The plan will involve 283 additions to the 48 schools that participated in
the "autonomy zone" pilot program over the past two years. Schools that take
part will receive additional funding and choose how to spend that money. The
additional funds will come from the elimination of 250 administrative jobs made
expendable by the redistribution of power.
UFT President Randi Weingarten said that the number of Principals who
volunteered for the program, which the Mayor said was higher than expected,
indicated that the current organizational structure was too restrictive.

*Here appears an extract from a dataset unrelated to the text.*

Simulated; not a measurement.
{"formula": "MgTi5In2", "space_group": "Amm2", "property": "electric field gradients and quadrupole couplings", "method": {"name": "r²SCAN", "program": "dft", "known_error": "In our tests on 74 crystals, none a known magnet or with a U, 83 quadrupole couplings lay typically 10% from the measured ones, but small ones can be far off, and in four salts with nearly degenerate d orbitals Fe's Mössbauer splittings were mostly 1.6 to 3 times too large."}, "notes": ["The gradients are for atoms at rest. Vzz is the tensor's principal value of largest size. A coupling is the size of eQVzz/h, for the isotope's tabulated quadrupole moment Q (Stone, IAEA, INDC(NDS)-0833, 2021). A site's number counts its element's sites in the structure's order.", "Spin–orbit coupling is left out, which can move the gradients at and beside In. In our tests it moved some heavy elements' by next to nothing, and Bi's in Bi₂Se₃ by over half.", "The gradients are those of the magnetic state, whose order, uneven filling of the orbitals or slight distortion can give a site a gradient or an asymmetry that the structure's symmetry forbids. Where it makes a site's atoms differ, the largest is given. An NQR line leaves out the hyperfine field of that order, which would split it.", "The remaining notes are on the crystal's structure and ground state.", "r²SCAN can give a metal moments that are too large, or that the real one lacks, and can choose the wrong order."], "caution": "Some of these results are doubtful; see the notes after them.", "structure": {"cell": {"a": 4.812, "b": 5.916, "c": 10.655}, "sites": [["Mg", "2a", 0, 0, 0], ["Ti", "2b", 0.5, 0, 0.3488], ["Ti", "4d", 0, 0.2332, 0.249], ["Ti", "4e", 0.5, 0.2569, 0.6057], ["In", "2a", 0, 0, 0.5073], ["In", "2b", 0.5, 0, 0.8439]], "relaxed_in": "r²SCAN", "starting_structure": "a calculated one from the Open Quantum Materials Database"}, "values": {"sites": {"Mg": {"Vzz_1e21_V_per_m2": -0.86, "asymmetry": 0.68, "isotope": "25Mg", "quadrupole_coupling_size_MHz": 4.15, "highest_NQR_line_MHz": 1.16}, "Ti1": {"Vzz_1e21_V_per_m2": 1.98, "asymmetry": 0.67, "isotope": "49Ti", "quadrupole_coupling_size_MHz": 11.8, "highest_NQR_line_MHz": 2.41}, "Ti2": {"Vzz_1e21_V_per_m2": 2.44, "asymmetry": 0.88, "isotope": "49Ti", "quadrupole_coupling_size_MHz": 14.6, "highest_NQR_line_MHz": 2.86}, "Ti3": {"Vzz_1e21_V_per_m2": -1.83, "asymmetry": 0.33, "isotope": "49Ti", "quadrupole_coupling_size_MHz": 10.9, "highest_NQR_line_MHz": 2.31}, "In1": {"Vzz_1e21_V_per_m2": 8.33, "asymmetry": 0.34, "Vzz_axis": "along b (towards a neighbouring Mg)", "isotope": "115In", "quadrupole_coupling_size_MHz": 155, "highest_NQR_line_MHz": 25.7}, "In2": {"Vzz_1e21_V_per_m2": -5.83, "asymmetry": 0.75, "Vzz_axis": "along b (towards a neighbouring Ti)", "isotope": "115In", "quadrupole_coupling_size_MHz": 109, "highest_NQR_line_MHz": 17.3}}}, "ground_state": {"method": "r²SCAN", "program": "dft", "energy_above_hull_meV_per_atom": 25, "magnetic_order": "ferromagnetic"}, "notes_on_the_results": {"notes": ["By Löwdin's projections, In1's p orbital along the axis of Vzz holds 1.01 electrons, and the two across it 1.06 each on average; In2's p orbital along the axis of Vzz holds 1.05 electrons, and the two across it 1.06 each on average. These counts move charge from anions to cations, so they compare only between sites with like neighbours, and to about 0.03 electron. In our tests an imbalance of under 0.2 electron followed the gradient poorly.", "At Mg, Ti1, Ti2 and Ti3, a coarser mesh of k-points may change the gradient by up to a quarter, or by 0.04 × 10²¹ V/m² where it is small.", "Where the asymmetry is near 1, Vzz's sign and axis say little."]}, "run_times": {"this_property": ["r²SCAN single point with electric field gradients, 2 runs (8 atoms, spin-polarised): 47 s (1,280 k-points) and 2.7 min (2,808 k-points) on 16 vCPUs (AMD EPYC).", "r²SCAN single point (8 atoms, 600 k-points, spin-polarised): 45 s on 16 vCPUs (AMD EPYC).", "Together these used 67 vCPU-minutes."]}}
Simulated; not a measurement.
{"formula": "SnO2", "space_group": "Pa-3", "property": "relaxed structure and formation energy", "method": {"name": "r²SCAN", "program": "dft", "known_error": "On oxides and halides in our tests, it missed measured formation enthalpies by 0.07 eV per atom and volumes by 1% on average. Its competing phases and elements may have used any of our builds. Put on one zero, their energies agreed within 0.13 meV per atom in nine of ten, but about one magnetic run in fifty ended in another state."}, "notes": ["A learned potential took the relaxation's first steps, and DFT finished it. No distortion of lower symmetry was looked for, except any that an order of spins or orbitals brings, so the crystal may be unstable against one.", "The values with spin–orbit coupling rest on a further run, with no atom moved. All the others leave it out.", "The hull is built from a list of measured and predicted phases of these elements, in the same method. Most of those were relaxed by a learned potential and then loosely by DFT, which in a few left the potential's cell as it was.", "The formation energy is relative to grey Sn and O₂ molecules.", "The gap of an oxide of Zn, Cd, In or tetravalent Sn in r²SCAN is often half the real one."], "values": {"formation_energy_eV_per_atom": -1.77, "energy_above_hull_meV_per_atom": 99, "cohesive_energy_eV_per_atom": 4.75, "band_gap_eV": 1.59, "gap_is_direct": false, "least_direct_gap_eV": 1.68, "density_g_per_cm3": 7.54, "volume_Å3_per_atom": 11.06, "magnetic_order": "none", "formation_energy_with_spin_orbit_eV_per_atom": -1.762, "band_gap_with_spin_orbit_eV": 1.6, "least_direct_gap_with_spin_orbit_eV": 1.68, "dimensions_of_bonding": 3, "is_polar": false, "nearest_neighbours_Å": {"Sn–O": 2.08}, "neighbours": {"Sn": "6 O at 2.08 Å [SnO₆ octahedron, angles 81 to 99°]", "O": "3 Sn at 2.08 Å"}, "shortest_distances_of_other_pairs_Å": {"Sn–Sn": 3.61}, "lowest_mixture_of_other_formulas": [{"formula": "Sn2O3", "space_group": "R-3", "share_of_atoms": 0.833, "formation_energy_eV_per_atom": -1.62, "structure_is_from": "OQMD"}, {"formula": "O2", "space_group": "C2/m", "share_of_atoms": 0.167, "formation_energy_eV_per_atom": -0.028, "structure_is_from": "the Materials Project"}], "energy_above_that_mixture_meV_per_atom": -415}, "measured": ["Measured on SnO2 (tetragonal): band gap 3.6 eV (bulk value).", "Measured on SnO2 (rutile, P42/mnm): band gap 3.8 eV (powder, UV-vis-NIR diffuse reflectance).", "Measured on SnO2 (P42/mnm): band gap 3.3 eV (powder, diffuse-reflectance absorption edge).", "Measured on SnO2 (tetragonal, P42/mnm): band gap 3.54 eV (300 K).", "Measured on SnO2 (P42/mnm): band gap 3.54 eV.", "Measured on SnO2 (tetragonal, P42/mnm): band gap 3.6 eV.", "Measured on SnO2 (P42/mnm): cohesive energy 4.76 eV per atom (heats of formation).", "Measured on SnO2 (tetragonal, P42/mnm): cohesive energy 4.7372 eV per atom (0 K).", "Measured on SnO2 (P42/mnm): cohesive energy 330 kcal/mol (atomization energy per formula unit).", "Measured on SnO2 (P42/mnm): density 6.95 g/cm³ (298 K).", "Measured on SnO2 (cassiterite, P42/mnm): density 7.02 g/cm³.", "Measured on SnO2 (cassiterite, P42/mnm): density 6.95 g/cm³ (single crystal).", "Measured on SnO2 (rutile, P42/mnm): formation enthalpy -138.8 kcal/mol.", "Measured on SnO2 (cassiterite, P42/mnm): formation enthalpy -581 kJ/mol (298 K).", "Measured on SnO2 (P42/mnm): formation enthalpy -138.1 kcal/mol (291 K).", "Measured on SnO2 (P42/mnm): volume 11.91 Å³/atom (diffraction)."], "structure": {"cell": {"a": 5.101}, "sites": [["Sn", "4a", 0, 0, 0], ["O", "8c", 0.3397, 0.3397, 0.3397]], "relaxed_in": "r²SCAN", "before_relaxation": {"source": "a calculated one from the Materials Project", "space_group": "Pa-3", "cell": {"a": 5.175}, "sites": [["Sn", "4a", 0, 0, 0], ["O", "8c", 0.3389, 0.3389, 0.3389]]}}, "notes_on_the_results": {"notes": ["Through its 6 O, Sn shares corners with 12 Sn (Sn–O–Sn 120°).", "The crystal lies 99 meV per atom above another structure of this formula, one from the Materials Project in space group P4_2/mnm. That structure has a formation energy of −1.869 eV per atom and 12.1 Å³ per atom, and is listed with 6 atoms in its primitive cell. On its own mesh of k-points, that structure's gap is 1.8 eV in r²SCAN.", "No moments survive from a start with parallel spins.", "The band gap is indirect, from a point near k = (0.36, 0, 0.12) to Γ. The least direct gap lies at Γ. Here k is in the reciprocal axes of the conventional cell."]}, "run_times": {"relaxation_and_ground_state": ["r²SCAN single point, 3 runs (12 atoms): from 3 s (250 k-points) to 4 s (5×5×5 k-mesh, spin-polarised) on 4 vCPUs (AMD EPYC), summing to 10 s.", "r²SCAN relaxation (12 atoms, 5×5×5 k-mesh, 6 steps): 4 s on 4 vCPUs (AMD EPYC).", "r²SCAN single point with band energies, 2 runs (12 atoms, 5×5×5 k-mesh): 3 s (bands at 12 k-points) and 8 s (bands at 36 k-points) on 4 vCPUs (AMD EPYC).", "r²SCAN+SOC single point with band energies (12 atoms, 54 k-points, bands at 7 k-points): 5 s on 4 vCPUs (AMD EPYC).", "Together these used 2.0 vCPU-minutes."]}}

"The number of Principals wanting out of the regional structure speaks
volumes about the micromanagement they were feeling - and that our Teachers have
been frustrated about for the past few years," Ms. Weingarten said in a
statement. "For this to work, however, staffers in the empowerment zone must
feel they are partners. Because only 30 percent of the schools initially
reported that there was real consultation, the DOE made this a condition of
performance agreements. That's a good thing."

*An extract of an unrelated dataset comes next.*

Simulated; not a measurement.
{"formula": "Ti3SeBr4Cl3", "space_group": "P3", "property": "relaxed structure and formation energy", "method": {"name": "r²SCAN+U+rVV10 (U = 1.4 eV on Ti)", "program": "dft", "known_error": "On oxides and halides with a U in our tests, it missed measured formation enthalpies by 0.03 eV per atom and volumes by 2% on average. Its competing phases and elements may have used any of our builds. Put on one zero, their energies agreed within 0.13 meV per atom in nine of ten, but about one magnetic run in fifty ended in another state."}, "notes": ["A learned potential took the relaxation's first steps, and DFT finished it. No distortion of lower symmetry was looked for, except any that an order of spins or orbitals brings, so the crystal may be unstable against one.", "The hull is built from a list of measured and predicted phases of these elements, in the same method. Most of those were relaxed by a learned potential and then loosely by DFT, which in a few left the potential's cell as it was.", "The energies of the metals with a U, and of O₂, F₂ and Cl₂, each have a shift that is fitted to measured formation enthalpies.", "A label such as Br1 counts that element's sites, in the structure's order.", "Our list of phases has no other structure of this formula, so none was compared.", "In our tests on five chlorides and bromides, the gap in r²SCAN with a U was up to 1.5 eV too narrow.", "r²SCAN+U+rVV10 can choose the wrong magnetic order, or give one to a crystal that really has none.", "A U can give moments to a compound with one d electron that really has none, as it does the metal SrVO₃, and VO₂, whose ions really pair.", "With a U, an order of the d orbitals can distort a crystal far more than it really does."], "caution": "Some of these results are doubtful; see the notes after them.", "structure": {"cell": {"a": 7.323, "c": 6.097}, "sites": [["Ti", "3d", 0.1589, 0.3234, 0], ["Se", "1a", 0, 0, 0.7526], ["Br", "1b", "1/3", "2/3", 0.2661], ["Br", "3d", 0.3312, 0.1736, 0.2516], ["Cl", "3d", 0.0188, 0.5064, 0.7896]], "relaxed_in": "r²SCAN+U+rVV10 (U = 1.4 eV on Ti)", "before_relaxation": {"source": "a calculated one, made by putting other elements into a structure from the Materials Project or the Crystallography Open Database and relaxing it with the learned potential PET-OMat", "space_group": "P3m1", "cell": {"a": 7.198, "c": 6.619}, "sites": [["Ti", "3d", 0.1513, 0.8487, 0], ["Se", "1a", 0, 0, 0.2505], ["Br", "1b", "1/3", "2/3", 0.7674], ["Br", "3d", 0.8351, 0.1649, 0.7583], ["Cl", "3d", 0.4928, 0.5072, 0.1871]]}}, "values": {"formation_energy_eV_per_atom": -1.559, "energy_above_hull_meV_per_atom": 14, "band_gap_eV": 1.43, "gap_is_direct": false, "least_direct_gap_eV": 1.52, "density_g_per_cm3": 3.8, "volume_Å3_per_atom": 25.74, "magnetic_order": "ferromagnetic", "kind_of_order_is_decided_in_this_method": false, "net_moment_μB_per_formula_unit": 3.0, "dimensions_of_bonding": 2, "is_polar": true, "nearest_neighbours_Å": {"Ti–Cl": 2.42, "Ti–Se": 2.55, "Ti–Br": 2.56}, "neighbours": {"Ti": "2 Cl at 2.42 and 2.49 Å, 1 Se at 2.55 Å and 3 Br (1 at 2.56, 1 at 2.61 and 1 at 2.71 Å) [TiCl₂SeBr₃ octahedron, angles 85 to 94°]", "Se": "3 Ti at 2.55 Å", "Br1": "3 Ti at 2.71 Å", "Br2": "2 Ti at 2.56 and 2.61 Å (87° apart)", "Cl": "2 Ti at 2.42 and 2.49 Å (100° apart)"}, "shortest_distances_of_other_pairs_Å": {"Ti–Ti": 3.55}, "lowest_mixture_of_other_formulas": [{"formula": "TiBr3", "space_group": "P-1", "share_of_atoms": 0.485, "formation_energy_eV_per_atom": -1.432, "structure_is_from": "the Materials Project"}, {"formula": "TiCl3", "space_group": "P-1", "share_of_atoms": 0.364, "formation_energy_eV_per_atom": -1.898, "structure_is_from": "the Materials Project"}, {"formula": "Ti2Se3", "space_group": "P-31c", "share_of_atoms": 0.151, "formation_energy_eV_per_atom": -1.247, "structure_is_from": "the Materials Project"}], "energy_above_that_mixture_meV_per_atom": 14}, "notes_on_the_results": {"notes": ["The crystal's relaxation began in space group P3m1 with 11 atoms in the primitive cell, and didn't keep that symmetry.", "Through its 1 Se, 3 Br and 2 Cl, Ti shares edges with 4 Ti.", "The strongest bonds, judged by their lengths, form layers, and the shortest contact between those is Se–Br at 3.71 Å.", "The formation energy is relative to Ti's fitted energy, trigonal Se, solid Br₂ and Cl₂'s fitted energy.", "The magnetic order is undecided, since an order that lay near or below parallel spins in rougher runs has no final run on this structure.", "Occupations of the d shells' natural orbitals, out of 1 for each spin, with U = 1.4 eV on Ti: Ti, majority 0.96, 0.31, 0.25, 0.13, 0.11 and minority 0.26, 0.22, 0.09 × 2, 0.06.", "The electrons with a U may settle in several states, and this is the lowest that a search found in this cell. The orbitals with a U have less symmetry than the starting structure, and the atoms were free to follow.", "The band gap is indirect, from M to A. Both edges of the gap belong to the majority spin. The least direct gap within one spin lies at M."]}, "run_times": {"relaxation_and_ground_state": ["The learned potential PET-MAD, first guess at the structure, which DFT may not use (11 atoms): 14 s on 4 vCPUs (AMD EPYC).", "r²SCAN+U+rVV10 single point, 7 runs: from 11 s (11 atoms, 48 k-points, light settings) to 45 s (22 atoms, 24 k-points, spin-polarised, light settings) on 4 vCPUs (Intel Xeon), summing to 3.1 min.", "r²SCAN+U+rVV10 single point, 33 runs (spin-polarised): from 10 s (11 atoms, 48 k-points, light settings) to 48 s (22 atoms, 72 k-points, light settings) on 16 vCPUs, summing to 12 min.", "r²SCAN+U+rVV10 relaxation, 14 runs (spin-polarised): from 20 s (11 atoms, 150 k-points, 2 steps) to 17 min (44 atoms, 12 k-points, 24 steps) on 16 vCPUs, summing to 41 min.", "r²SCAN+U+rVV10 search for the lowest filling of the orbitals, 2 runs (spin-polarised, light settings): 4.4 min (11 atoms, 8 k-points) and 15 min (22 atoms, 6 k-points) on 4 vCPUs (Intel Xeon).", "r²SCAN+U+rVV10 single point with band energies, 2 runs (11 atoms, 150 k-points, spin-polarised): 46 s (bands at 148 k-points) and 49 s (bands at 67 k-points) on 16 vCPUs (Intel Xeon).", "Together these used 16 vCPU-hours."]}}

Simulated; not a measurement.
{"formula": "Cs2GeF6", "space_group": "Fm-3m", "property": "Seebeck coefficient against doping and temperature", "of": {"carriers": "electrons"}, "method": {"name": "Boltzmann equation at a constant relaxation time, on r²SCAN's bands with spin–orbit coupling", "program": "The DFT code and BoltzTraP2 26.3.1", "known_error": "In our only tests with gaps over 1 eV in r²SCAN, on three oxides and TiCoSb, whose gaps reach 2.2 eV, it fell short of all 14 measured coefficients, typically by a third."}, "notes": ["BoltzTraP2 interpolated the bands from 33 k-points that symmetry leaves distinct, and misses further points near the edges by about 1 meV.", "Each mass is that of one parabolic band with as many electrons and the same conductivity or Seebeck coefficient.", "While one sign of carrier conducts, the coefficient depends on how the relaxation time changes with energy, and not on its length. The second set of values has scattering in proportion to the density of states, which in doped crystals missed measurements by more, nearly always falling short, and sometimes had the wrong sign.", "The highest power factor is sought among the dopings of 10¹⁷ to 10²¹ per cm³ that give the coefficient the carriers' own sign, and leave the Fermi level within 0.5 eV of the gap.", "Doping only moves the Fermi level in the static crystal's bands, which is crude at 10²¹ per cm³. Phonon drag and polarons are left out, and whether the crystal can be so doped or so heated isn't calculated.", "The remaining notes are on the crystal's structure and ground state.", "The gap of a halide in r²SCAN is typically 25 to 35% too narrow, by our tests."], "caution": "Some of these results are doubtful; see the notes after them.", "values": {"net_doping_per_cm3": [1e+18, 1e+19, 1e+20, 1e+21], "seebeck_coefficient_microvolt_per_K": {"300 K": [-427, -235, -81, null], "600 K": [-518, -322, -142, null], "900 K": [-571, -374, -187, null]}, "seebeck_coefficient_with_scattering_by_density_of_states_microvolt_per_K": {"300 K": [-378, -190, -54, null], "600 K": [-468, -274, -103, null], "900 K": [-520, -324, -141, null]}, "conductivity_over_relaxation_time_1e18_per_ohm_m_s": {"300 K": [0.046, 0.46, 4.4, null], "600 K": [0.045, 0.45, 4.4, null], "900 K": [0.043, 0.43, 4.2, null]}, "fermi_level_above_the_conduction_band_bottom_eV": {"300 K": [-0.06, 0.0, 0.12, null], "600 K": [-0.18, -0.06, 0.11, null], "900 K": [-0.32, -0.14, 0.08, null]}, "conductivity_mass_in_electron_masses": {"300 K": [0.61, 0.61, 0.63, null], "600 K": [0.63, 0.63, 0.65, null], "900 K": [0.65, 0.65, 0.67, null]}, "seebeck_mass_in_electron_masses": {"300 K": [0.6, 0.6, 0.61, null], "600 K": [0.6, 0.6, 0.61, null], "900 K": [0.61, 0.61, 0.61, null]}, "highest_power_factor_over_relaxation_time_1e10_W_per_m_K2_s": {"300 K": 3.2, "600 K": 8.8, "900 K": 16}, "doping_at_that_power_factor_per_cm3": {"300 K": 4e+19, "600 K": 1e+20, "900 K": 2e+20}, "seebeck_coefficient_at_that_power_factor_microvolt_per_K": {"300 K": -131, "600 K": -135, "900 K": -138}, "gap_of_these_bands_eV": 7.36}, "structure": {"cell": {"a": 8.977}, "sites": [["Cs", "8c", 0.25, 0.25, 0.25], ["Ge", "4a", 0, 0, 0], ["F", "24e", 0.2013, 0, 0]], "relaxed_in": "r²SCAN", "starting_structure": "a measured one from the Crystallography Open Database"}, "ground_state": {"method": "r²SCAN", "program": "dft", "energy_above_hull_meV_per_atom": 0, "magnetic_order": "none"}, "notes_on_the_results": {"notes": ["The bands have a gap of 7.36 eV, against a gap of 7.37 eV without spin–orbit coupling.", "Within 0.3 eV of their bottom, the conduction bands have minima at Γ (one valley).", "A null Seebeck coefficient at one doping is where the Fermi level would lie over 0.5 eV beyond the gap, which wasn't calculated."]}, "run_times": {"this_property": ["r²SCAN+SOC single point with band energies, 2 runs (9 atoms, 4×4×4 k-mesh): 12 s (bands at 7 k-points) and 15 s (bands at 16 k-points) on 4 vCPUs (AMD EPYC).", "r²SCAN+SOC single point with band energies (9 atoms, 4×4×4 k-mesh, bands at 34 k-points): 7 s on 16 vCPUs (AMD EPYC).", "BoltzTraP2, band interpolation and Boltzmann transport (9 atoms, 14 bands, 33 irreducible k-points): 8 s on 4 vCPUs (AMD EPYC).", "BoltzTraP2, band interpolation and search for valleys (9 atoms, 14 bands, 33 irreducible k-points): 2 s on 4 vCPUs (AMD EPYC).", "Together these used 4.3 vCPU-minutes."]}}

But with the overwhelming majority of schools selected for the program among
the city's highest-performing institutions, Ms. Levy wondered whether the
program's success would be a reflection of the added autonomy or the selection
process.
Queries Process
"We are concerned about why certain schools were selected and whether the
process was truly voluntary," she said. "The question arises as to whether the
most successful schools were skimmed from the region, leaving many struggling
schools behind. Is this an experiment doomed to succeed?"
Ms. Levy added that many of the reforms are "simply functions that Principals
perform already. If the performance agreement is read carefully, the empowerment
becomes illusory. The document is laced with statements concluding that
Principals are empowered unless and until their CEO says they are not."

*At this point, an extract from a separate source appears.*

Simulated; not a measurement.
{"formula": "LiThPt", "space_group": "P4/nmm", "property": "relaxed structure and formation energy", "method": {"name": "r²SCAN", "program": "our DFT code", "known_error": "On alloys and other crystals with few anions or none in our tests, it missed measured formation enthalpies by 0.05 eV per atom and volumes by 1.5% on average. Its competing phases and elements may have used any of our builds. Put on one zero, their energies agreed within 0.13 meV per atom in nine of ten, but about one magnetic run in fifty ended in another state."}, "notes": ["A learned potential took the relaxation's first steps, and DFT finished it. No distortion of lower symmetry was looked for, except any that an order of spins or orbitals brings, so the crystal may be unstable against one.", "The values with spin–orbit coupling rest on a further run, with no atom moved. All the others leave it out. In our tests on ThN and ThTe, the coupling raised the formation energy by 0.01 eV per atom in our DFT code, but by 0.06 and 0.03 in VASP.", "The hull is built from a list of measured and predicted phases of these elements, in the same method. Most of those were relaxed by a learned potential and then loosely by DFT, which in a few left the potential's cell as it was.", "In our tests the cohesive energies of 22 transition metals missed by 0.4 eV per atom on average, and a compound carries its elements' errors in proportion.", "In our tests the cohesive energies of Th to Cm missed by up to 1 eV per atom.", "The states at the Fermi level are averaged over about 0.1 eV.", "The formation energy is relative to bcc Li, fcc Th and fcc Pt.", "Thorium has no stable isotope, so this crystal is radioactive."], "caution": "Some of these results are doubtful; see the notes after them.", "structure": {"origin_choice": 2, "cell": {"a": 4.052, "c": 8.018}, "sites": [["Li", "2a", 0.75, 0.25, 0], ["Th", "2c", 0.25, 0.25, 0.3272], ["Pt", "2c", 0.25, 0.25, 0.7208]], "relaxed_in": "r²SCAN", "before_relaxation": {"source": "a guess, made by putting other elements into another crystal's structure, and relaxing or resizing it with learned potentials", "space_group": "P4/nmm", "origin_choice": 2, "cell": {"a": 4.075, "c": 7.939}, "sites": [["Li", "2a", 0.75, 0.25, 0], ["Th", "2c", 0.25, 0.25, 0.3337], ["Pt", "2c", 0.25, 0.25, 0.7214]]}}, "values": {"formation_energy_eV_per_atom": -0.909, "energy_above_hull_meV_per_atom": 0, "cohesive_energy_eV_per_atom": 5.31, "band_gap_eV": 0.0, "states_at_fermi_level_per_eV_per_atom": 0.39, "unenhanced_sommerfeld_coefficient_mJ_per_K2_per_mol_of_atoms": 0.92, "density_g_per_cm3": 10.95, "volume_Å3_per_atom": 21.94, "magnetic_order": "none", "formation_energy_with_spin_orbit_eV_per_atom": -0.901, "band_gap_with_spin_orbit_eV": 0.0, "states_at_fermi_level_with_spin_orbit_per_eV_per_atom": 0.4, "dimensions_of_bonding": 3, "is_polar": false, "nearest_neighbours_Å": {"Li–Li": 2.87, "Th–Pt": 2.89}, "neighbours": {"Li": "4 Li at 2.87 Å, 4 Pt at 3.02 Å and 4 Th at 3.31 Å [cuboctahedron]", "Th": "5 Pt (4 at 2.89 and 1 at 3.16 Å), 4 Li at 3.31 Å and 8 Th (4 at 3.99 and 4 at 4.05 Å)", "Pt": "5 Th (4 at 2.89 and 1 at 3.16 Å) and 4 Li at 3.02 Å"}, "lowest_mixture_of_other_formulas": [{"formula": "ThPt", "space_group": "Cmcm", "share_of_atoms": 0.667, "formation_energy_eV_per_atom": -1.308, "structure_is_from": "the Materials Project"}, {"formula": "Li", "share_of_atoms": 0.333}], "energy_above_that_mixture_meV_per_atom": -37}, "notes_on_the_results": {"notes": ["Learned potentials relaxed some other structures of this formula and put them higher, and DFT didn't calculate them, so one may still be lower. The nearest is in space group P2_1/m, and is estimated to lie about 30 meV per atom higher.", "The relaxed crystal is itself among the listed phases, one built by analogy with a form of LiBaPt.", "No lower state came from starting with parallel spins."]}, "run_times": {"relaxation_and_ground_state": ["The learned potential PET-MAD, first guess at the structure, which DFT may not use (6 atoms): 12 s on 4 vCPUs (AMD EPYC).", "Our DFT code, r²SCAN single point, 5 runs (6 atoms): from 7 s (216 k-points, light settings) to 24 s (648 k-points) on 4 vCPUs (Intel Xeon), summing to 76 s.", "Our DFT code, r²SCAN relaxation (6 atoms, 294 k-points, 5 steps): 14 s on 4 vCPUs (Intel Xeon).", "Our DFT code, r²SCAN single point with band energies (6 atoms, 384 k-points, bands at 160 k-points): 14 s on 4 vCPUs (Intel Xeon).", "Our DFT code, r²SCAN single point with density of states (6 atoms, 144 k-points, 1,152-point k-mesh for the density of states): 16 s on 4 vCPUs (Intel Xeon).", "Our DFT code, r²SCAN+SOC single point with density of states (6 atoms, 144 k-points, 1,152-point k-mesh for the density of states): 10 s on 16 vCPUs (Intel Xeon).", "Together these used 11 vCPU-minutes."]}}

Ms. Weingarten also questioned what effect additional Principal power would
have on a school's work environment. "The fine print matters here. For example,
do schools have real discretion in dealing with such things as the 37-1/2-minute
tutoring period? Will schools be collaborative, as they are in the current
empowerment zone, or will they be run by autocratic principals? What is the
effect of the budget changes on the schools staying in the regions?"